Wednesday, February 25, 2009

After a week of mild temperatures and sunny skies, dismal rain and insane wind has returned to Glasgow. Maybe not as dismal as in weeks past, but in comparison to the how nice it's been recently, the damp just sucks. And that is my most eloquent assessment of the situation.

I've got about four weeks to go until my Big March Trip '09. On the surface, it's a week in Belgium and then two weeks back Stateside. In reality, it's a very long initial day of travel (Glasgow to Paris, connecting in Amsterdam, and then a seven hour layover in Paris, before a train trip to Mons), followed by a train trip back to Paris the following week, a Paris-Dulles flight, then my two weeks back home, and then a ridiculous trip back to Scotland, that sees me going Dulles-Paris, Paris-Amsterdam, Amsterdam-Glasgow. It is a ridiculous, ridiculous string of connections, but this is what happens when I booked the whole trip under one big multi-city ticket for cheap with the fine folks at Orbitz.

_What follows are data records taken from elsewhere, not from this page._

crystal  symmetry  case  method  remark  result  lab value
C12H4I4Te2S4  #2  -  optB88-vdW  -  calculated direct gap Eg,dir 0.576 eV  -
SnAt2  #186  -  hybrid DFT (HSE06)  -  calculated direct gap Eg,dir 1.561 eV  -
Ba4Sr3MgGe4  #6  -  hybrid DFT (HSE06)  -  calculated direct gap Eg,dir 0.502 eV  -
Mg2SnTe4  #121  -  evGW0@r²SCAN  -  calculated direct gap Eg,dir 2.694 eV  -
InAlPAs  Pmm2  +1.5% uniaxial strain along [001]  HSE06@PBE  -  calculated direct gap Eg,dir 1.754 eV  -
Nb2MoO8  #35  -  hybrid DFT (HSE06)  -  calculated direct gap Eg,dir 2.929 eV; hole effective mass (harmonic mean over directions) 2.135 m_0; median of the energy distribution of optical transitions 6.653 eV  -
K7Li5Sb4O16  #3  -  r²SCANh  -  calculated direct gap Eg,dir 3.926 eV  -
YF3 (yttrium(III) fluoride)  #194  -  hybrid DFT (HSE06)  -  calculated direct gap Eg,dir 9.970 eV  -
ilmenite zinc tin trioxide  -  -  M05-2X  -  calculated direct gap Eg,dir 7.160 eV  optical gap 3.7 eV (at an unstated temperature, by optical absorption)
LiLuNiPb  #216  +0.5% (001) biaxial strain  hybrid DFT (HSE06)  doubtful: the k-points may have missed a band edge, or a crossing of bands  calculated direct gap Eg,dir 1.001 eV  -
Cd7Se3Te4  #160  lattice fixed to that of Cd7S3Te4  DFT (PBEsol)  -  calculated direct gap Eg,dir 0.169 eV  -
SrCaO2  #166  +1% (0001) biaxial strain  hybrid DFT (HSE06)  -  calculated direct gap Eg,dir 5.193 eV; hole effective mass (harmonic mean over directions) 0.925 m_0; strain energy 1.981 meV atom⁻¹; ⟨σ∥⟩ (tension positive) 2.040 GPa  -
In2F3  C2/m  +1.5% biaxial strain in the (001) plane  DFT (r2SCAN)  -  calculated direct gap Eg,dir 2.284 eV  -
Li2HgSiSe4  #31  -  hybrid DFT (HSE06)  -  calculated direct gap Eg,dir 2.426 eV; median of the energy distribution of optical transitions 6.398 eV  -
rocksalt aluminium nitride  -  uniaxial strain ε = -0.75% along [001]  r²SCANh  -  calculated direct gap Eg,dir 7.441 eV  AlN (F-43m): smallest direct gap 5.93 eV (film, spectroscopic ellipsometry)
antiperovskite Ca3SnO  -  (110) biaxial strain, ε∥ = +1.5%, ε⊥ = 0  PBE0  -  calculated direct gap Eg,dir 1.098 eV  -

The trip is especially on my mind today because of this morning's plane crash in Amsterdam. Just last night, in a burst of airplane geekery (which I have relatively often) I was jotting down on my itinerary the models of planes I'm flying for each leg of the journey, and got (again, geekily) excited that my AMS-CDG flight is on a B737-800, which I don't get to fly on frequently. I normally end up on the older model 737s without the pretty little winglets. But anyway, the Turkish Airlines flight was indeed a 737-800. I realize there is zero correlation between the tragic Turkish flight today and my flight next month. Hundreds upon thousands of 737s of all generations must go in and out of Schiphol everyday. And safely. But still. Flight itself isn't logical. Why should I be? I feel it's okay for me to be momentarily irrational in situations like these.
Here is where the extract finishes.